Until Kyatchi came along earlier this year, it seemed inconceivable that my frugal Scandinavian self would ever happily fork over $9 for a hot dog. Never underestimate the source of personal growth, right?
That I would find enlightenment from a hot dog-loving Japanese chef comes right out of left field. Pun (embarrassingly) intended, as chef Hide Tozawa is a baseball zealot — which explains the jerseys, bats and cleats peppering his dining room — and a stickler for quality.
The beef for these snappy-skinned weiners hails from the go-to source for probably half of the premium burgers in this town: Peterson Limousin Beef in Osceola, Wis., and their recipe follows a robust formula that’s more mini-brat than Ball Park Frank.

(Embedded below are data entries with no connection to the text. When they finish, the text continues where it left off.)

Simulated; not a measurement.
{"formula": "WPt12Cu3", "space_group": "P4/mmm", "property": "plasma frequency and Fermi velocity", "method": {"name": "r²SCAN", "program": "The DFT code and BoltzTraP2 26.3.1", "known_error": "In our tests on 28 metals, its plasma frequencies missed the measured ones by 13% in the median and were mostly too high, most of all in the magnets Fe and FeSn, at 1.7 and 2.6 times the measured."}, "notes": ["BoltzTraP2 interpolated the bands from 3876 irreducible k-points. The sums over the Fermi surface are at 300 K, without spin–orbit coupling. The plasma frequency is Drude's, unscreened. All electrons are taken to have one mean free path λ, which isn't calculated. Correlations that make electrons heavier are left out."], "values": {"plasma_frequency_eV": 3.54, "rms_fermi_velocity_1e5_m_per_s": 3.01, "resistivity_times_mean_free_path_1e-16_ohm_m2": 13.0, "lowest_plasma_frequency_eV": 3.0, "highest_plasma_frequency_eV": 3.78, "resistivity_times_mean_free_path_along_best_axis_1e-16_ohm_m2": 11.1, "resistivity_times_mean_free_path_along_worst_axis_1e-16_ohm_m2": 20.0}, "structure": {"cell": {"a": 3.899, "c": 15.41}, "sites": [["W", "1a", 0, 0, 0], ["Pt", "1c", 0.5, 0.5, 0], ["Pt", "1d", 0.5, 0.5, 0.5], ["Pt", "2h", 0.5, 0.5, 0.2515], ["Pt", "4i", 0, 0.5, 0.1249], ["Pt", "4i", 0, 0.5, 0.376], ["Cu", "1b", 0, 0, 0.5], ["Cu", "2g", 0, 0, 0.2543]], "relaxed_in": "r²SCAN", "starting_structure": "a calculated one from the Alexandria database"}, "ground_state": {"method": "r²SCAN", "program": "dft", "energy_above_hull_meV_per_atom": 29, "magnetic_order": "none"}, "notes_on_the_results": {"notes": ["The plasma frequency is 3.78 eV in the ab plane and 3.00 along c, with a root mean square of 3.54. On their own k-mesh, these sums have 0.77 states per eV and atom at the Fermi level.", "The resistivity times λ is 11.1 × 10⁻¹⁶ Ω m² in the ab plane and 20.0 along c, with a harmonic mean of 13.0."]}, "run_times": {"this_property": ["r²SCAN single point with band energies, 19 runs (16 atoms, 196 k-points): from 11 s (bands at 44 k-points) to 91 s (bands at 320 k-points) on 16 vCPUs, summing to 14 min.", "BoltzTraP2, band interpolation and Boltzmann transport, 5 runs (16 atoms): from 4 s (13 bands, 44 irreducible k-points) to 17 s (14 bands, 1,467 irreducible k-points) on 4 vCPUs (AMD EPYC), summing to 39 s.", "BoltzTraP2, band interpolation and Boltzmann transport (16 atoms, 14 bands, 3,876 irreducible k-points): 92 s on 32 vCPUs (AMD EPYC).", "Together these used 4.6 vCPU-hours."]}}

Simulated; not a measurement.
{"formula": "ZnIn2SnAs4", "space_group": "I-42m", "property": "pair of antisites", "of": {"defect": "In and Sn on each other's sites", "charge": 0}, "method": {"name": "r²SCAN+rVV10 supercell, relaxed in a fixed cell", "program": "dft", "known_error": "It wasn't checked against measurement; in our tests larger cells changed it by up to 0.52 eV, and may change it by more where the two atoms aren't neighbours or leave their sites."}, "notes": ["Two nearby atoms of unlike elements, from among As, In, Sn and Zn, were exchanged in a supercell of 64 atoms that repeats every 11.9 Å, and all atoms were relaxed in the fixed cell.", "Only the neutral defect was calculated, though in a crystal with a gap a charged one may cost less.", "The values leave out spin–orbit coupling.", "The remaining notes are on the crystal's structure and ground state.", "The ground state's two gaps alone don't show whether spin–orbit coupling has inverted the bands.", "With spin–orbit coupling a gap in r²SCAN+rVV10 is usually too narrow, unless the bands are inverted, so it needn't be nearer the real one than the gap without."], "caution": "The crystal's structure or ground state is in some doubt; see the notes after the results.", "values": {"energy_to_exchange_two_nearby_atoms_eV": 0.13}, "structure": {"cell": {"a": 5.955, "c": 11.964}, "sites": [["Zn", "2a", 0, 0, 0], ["In", "4d", 0, 0.5, 0.25], ["Sn", "2b", 0, 0, 0.5], ["As", "8i", 0.2389, 0.2389, 0.1193]], "relaxed_in": "r²SCAN+rVV10", "starting_structure": "a calculated one from the Materials Project"}, "ground_state": {"method": "r²SCAN+rVV10", "program": "dft", "energy_above_hull_meV_per_atom": 6, "magnetic_order": "none"}, "notes_on_the_results": {"notes": ["The cheapest pair is In–Sn (4.22 Å), whose exchange takes 0.13 eV.", "The mean distance to the atoms that were nearest to each site goes from 2.62 to 2.62 Å with Sn on In's site (4 As) and from 2.62 to 2.63 Å with In on Sn's site (4 As).", "The crystal's gap in r²SCAN+rVV10 is 0.21 eV, and the swap leaves no level deep in it, and no free electrons or holes.", "A learned potential (PET-OMat) gave DFT its first guesses, and found no other low minimum by pushing the atoms around this pair, leaving aside any in which it goes back. Also relaxed: In–Zn (4.22 Å), 0.01 eV higher; Sn–Zn (4.21 Å), 0.50 eV higher. Further pairs were relaxed only with that potential, which puts As–Sn (2.62 Å), As–In (2.62 Å) and As–Zn (2.47 Å) higher, though it can misrank them.", "The remaining notes are on the crystal's structure and ground state.", "In r²SCAN+rVV10, a gap as narrow as this crystal's is often half the real one, or less."]}, "run_times": {"this_property": ["The learned potential PET-OMat, relaxations of a supercell with an antisite pair (64 atoms, 6 defect positions): 38 s on 16 vCPUs (AMD EPYC).", "r²SCAN+rVV10 relaxation in a fixed cell, 4 runs (64 atoms, 9 k-points, 4 steps): 35 to 93 s each on 16 vCPUs (AMD EPYC), summing to 3.6 min.", "r²SCAN+rVV10 single point, 3 runs (64 atoms): from 5 s (9 k-points, spin-polarised) to 6 s (32 k-points) on one H100 GPU, summing to 17 s.", "r²SCAN+rVV10 single point, 4 runs (64 atoms): from 97 s to 3.0 min (both of those: 9 k-points, spin-polarised) on 16 vCPUs, summing to 8.4 min.", "r²SCAN+rVV10 single point, 2 runs: 8 s (8 atoms, 72 k-points) and 3.1 min (64 atoms, 9 k-points, spin-polarised) on 4 vCPUs (Intel Xeon 6975P-C).", "Together these used 3.6 vCPU-hours and 17 s of an H100.", "Its runs, timed or not, include those on the perfect crystal."]}}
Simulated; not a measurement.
{"formula": "La2Au2Sn", "space_group": "P4/mbm", "property": "Mössbauer parameters", "of": {"nucleus": "119Sn"}, "method": {"name": "r²SCAN", "program": "dft", "known_error": "In our tests its isomer shifts missed 27 measured ones by 0.12 mm/s on average, and its splittings were typically a quarter off, and too large for tin(II)."}, "notes": ["The parameters are for atoms at rest. Velocities are for the γ ray of 23.87 keV. The splitting has the sign of eQVzz, for the excited level's tabulated quadrupole moment Q of −132 mb (Stone, IAEA, INDC(NDS)-0833, 2021).", "The isomer shift is against CaSnO₃ or SnO₂, from the density at the nucleus by a straight line that is fitted to the measured shifts of 27 sites. How well it ranks similar crystals hasn't been tested.", "Spin–orbit coupling is left out, which can move the gradients at and beside Au and Sn. In our tests it moved some heavy elements' by next to nothing, and Bi's in Bi₂Se₃ by over half."], "structure": {"cell": {"a": 8.141, "c": 4.031}, "sites": [["La", "4g", 0.1757, 0.6757, 0], ["Au", "4h", 0.3758, 0.8758, 0.5], ["Sn", "2b", 0, 0, 0.5]], "relaxed_in": "r²SCAN", "starting_structure": "a calculated one from the Open Quantum Materials Database"}, "values": {"sites": {"Sn": {"isomer_shift_mm_per_s": 2.1, "quadrupole_splitting_mm_per_s": -0.01, "Vzz_1e21_V_per_m2": 0.105, "asymmetry": 0, "Vzz_axis": "along c"}}}, "ground_state": {"method": "r²SCAN", "program": "dft", "energy_above_hull_meV_per_atom": 8, "magnetic_order": "none"}, "notes_on_the_results": {"notes": ["By Löwdin's projections, Sn's valence shell holds 1.53 s and 2.98 p electrons, of which the p orbital along the axis of Vzz holds 0.96 electrons, and the two across it 1.01 each on average. These counts move charge from anions to cations, so they compare only between sites with like neighbours, and to about 0.03 electron. In our tests an imbalance of under 0.2 electron followed the gradient poorly. In a few test crystals an s electron was worth about +3.6 mm/s of shift, and a p electron −0.4."]}, "run_times": {"this_property": ["r²SCAN single point with electric field gradients, 2 runs (10 atoms): 15 s (704 k-points) and 18 s (1,372 k-points) on 16 vCPUs (AMD EPYC).", "r²SCAN single point (10 atoms, 350 k-points): 21 s on 4 vCPUs (AMD EPYC).", "Together these used 10 vCPU-minutes."]}}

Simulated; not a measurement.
{"series": "Loss of py from Al(py)Z3 as a neutral molecule, in the gas", "what_changes": "the ligand Z, which stays", "about": "These values are gathered from the members' own records, and the series may have further members that aren't given here. A pair of members is compared in the methods that have both. The methods disagree on it if two put it in opposite orders, each by more than any stated margin, and it's otherwise too close to tell if one is within that margin. Signs are counted likewise. A percentage is null where the mean size is within the margin. Agreement between methods doesn't show that they're right.", "quantities": [{"quantity": "the reaction's enthalpy at 298 K, in kJ/mol", "methods_and_checks": ["Single points, in Gaussian bases, on PBE0-D3(BJ) structures, with shared vibrational and spin–orbit terms. CCSD(T) is in a triple-zeta basis, with MP2's correction to quadruple zeta. A member may never have been made. The check that follows covers only the members that are marked as within it. On 25 measured binding enthalpies of neutral ligands (mostly CO on transition metals, and amines and ethers on group 13), ωB97M-V is off by a mean of 13 kJ/mol (12%), and misses the marks that were set beforehand."], "members": [{"member": "AlH3(py) (Z = H)", "note": "It's within the check.", "ωB97M-V": 124.2, "PBE0-D3(BJ)": 128.9, "r²SCAN-D4": 131.8, "ωB97M(2)": 124.9, "CCSD(T)": 125.2}, {"member": "AlMe3(py) (Z = Me)", "note": "It's within the check.", "ωB97M-V": 108.1, "PBE0-D3(BJ)": 109.4, "r²SCAN-D4": 112.2, "ωB97M(2)": 109.3, "CCSD(T)": 111.4}, {"member": "AlEt3(py) (Z = Et)", "note": "It's within the check.", "ωB97M-V": 113.2, "PBE0-D3(BJ)": 113.7, "r²SCAN-D4": 116.3, "ωB97M(2)": 113.8, "CCSD(T)": 115.8}, {"member": "AlF3(py) (Z = F)", "note": "It's within the check.", "ωB97M-V": 179.0, "PBE0-D3(BJ)": 180.6, "r²SCAN-D4": 183.5, "ωB97M(2)": 178.7, "CCSD(T)": 177.5}, {"member": "AlCl3(py) (Z = Cl)", "note": "It's within the check.", "ωB97M-V": 170.2, "PBE0-D3(BJ)": 172.4, "r²SCAN-D4": 171.5, "ωB97M(2)": 171.9, "CCSD(T)": 170.1}, {"member": "AlBr3(py) (Z = Br)", "note": "It's within the check.", "ωB97M-V": 165.6, "PBE0-D3(BJ)": 167.1, "r²SCAN-D4": 164.7, "ωB97M(2)": 167.8, "CCSD(T)": 168.1}], "agreement": {"margin": 4.0, "all methods": {"on_each_member's_sign": {"agree": 6, "disagree": 0}, "on_each_pair's_order": {"agree": 14, "disagree": 0, "too_close_to_tell": 1}}, "PBE0-D3(BJ) against ωB97M-V": {"on_each_member's_sign": {"agree": 6, "disagree": 0}, "on_each_pair's_order": {"agree": 15, "disagree": 0}, "mean_difference": 1.97, "mean_absolute_difference_as_percent_of_the_mean_size": 1.4, "mean_absolute_difference_in_changes_between_members_as_percent_of_their_mean_size": 4.2}, "r²SCAN-D4 against ωB97M-V": {"on_each_member's_sign": {"agree": 6, "disagree": 0}, "on_each_pair's_order": {"agree": 15, "disagree": 0}, "mean_difference": 3.28, "mean_absolute_difference_as_percent_of_the_mean_size": 2.5, "mean_absolute_difference_in_changes_between_members_as_percent_of_their_mean_size": 9.4}, "ωB97M(2) against ωB97M-V": {"on_each_member's_sign": {"agree": 6, "disagree": 0}, "on_each_pair's_order": {"agree": 15, "disagree": 0}, "mean_difference": 1.02, "mean_absolute_difference_as_percent_of_the_mean_size": 0.8, "mean_absolute_difference_in_changes_between_members_as_percent_of_their_mean_size": 2.9}, "CCSD(T) against ωB97M-V": {"on_each_member's_sign": {"agree": 6, "disagree": 0}, "on_each_pair's_order": {"agree": 14, "disagree": 0, "too_close_to_tell": 1}, "mean_difference": 1.3, "mean_absolute_difference_as_percent_of_the_mean_size": 1.3, "mean_absolute_difference_in_changes_between_members_as_percent_of_their_mean_size": 5.9}}}, {"quantity": "the length of the bond that breaks, in Å", "methods_and_checks": ["Relaxed in PBE0-D3(BJ), in the DFT code. On 33 measured gas-phase bond lengths, PBE0-D3(BJ) is off by a mean of 0.009 Å (0.5%), and passes the marks that were set beforehand."], "members": [{"member": "AlH3(py) (Z = H)", "PBE0-D3(BJ)": 2.032}, {"member": "AlMe3(py) (Z = Me)", "PBE0-D3(BJ)": 2.057}, {"member": "AlEt3(py) (Z = Et)", "PBE0-D3(BJ)": 2.048}, {"member": "AlF3(py) (Z = F)", "PBE0-D3(BJ)": 1.969}, {"member": "AlCl3(py) (Z = Cl)", "PBE0-D3(BJ)": 1.979}, {"member": "AlBr3(py) (Z = Br)", "PBE0-D3(BJ)": 1.984}]}]}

Rather than resorting to mustard, ketchup or sauerkraut, Tozawa is currently blanketing those frankfurters one of three ways. One is smothered in a slightly sweet curried slaw, and another piles on the chopped tomatoes, cucumbers, carrots and onions and a swipe of umami-laden Kewpie mayonnaise, a Japanese supermarket staple.
Both are $8, and terrific, but for a buck more you’ll dive into be-all-end-all turf. A dream of an egg salad — that smooth, slightly sweet mayo is the transformative ingredient, and I want to slap it on everything — spills out of the bun, topped with cool avocado slices. It’s as ungainly as it is delicious, and a steal at $9.
Ditto the sushi. Because Tozawa goes to great lengths to source from certified sustainable seafood purveyors, the prices tend to exceed the market average. But it’s worth the investment. The notably pristine fish radiates quality, with the added benefit that it can be consumed with a relatively clear conscience.
That’s just one way this sushi bar delineates itself from the bulk of its competition. Its classicism is another. Those with a hankering for a Dynamite roll should dine elsewhere. Here, the prevailing aesthetic is far more ascetic.
Tozawa and his crew carve glimmering arctic char or buttery hamachi with a couturier’s precision and artistry, and their prowess and passion are a pleasure to behold. By swatting away the distracting folderol that has become the norm across our sushi landscape, they’re giving the fish the dignity it is due.
The menu features a dozen or so standards, but better to place your appetite in the hands of the changes-daily combination platter. Its inventory is subject to seasonal rhythms, and each gracefully arranged assortment emphasizes how this spare, fastidious approach to nigiri and sashimi echoes the revelatory paper cutouts that Matisse created at the end of his long career.
It’s the fish in its most elemental form, an experience reduced to nuances in texture, color and flavor. The minimalist add-ons — sticky rice, punchy wasabi and palate-cleansing ginger — are perfectly pleasant but frequently unnecessary.
The sushi-phobic — and the anti-hot dog crowd — definitely have a place at the Kyatchi (KEY-ah-chee) table.
Pretty much anything having to do with chicken is a must-order, whether it’s the grilled skewers of richly flavored thighs, or the miss-at-your-peril meatballs, their heft accented by hints of ginger and miso. Then there are the bowls filled with a steaming chicken broth, golden and lovingly prepared, an ideal foundation for slurpy ramen and a slab of salty pork shimmering with fat. Wonderful.
Other carefully considered touches impress. Noodles — thin udon, or thickish soba — are chosen for their obvious merits. A fragrant dashi broth — a vehicle for a parade of mushrooms — radiated a smoky earthiness. Tozawa turns to the Petersons for the beef that he barely sears and slices thin, its velvety goodness contrasted by the mild punch of finely grated daikon and pops of sour ponzu.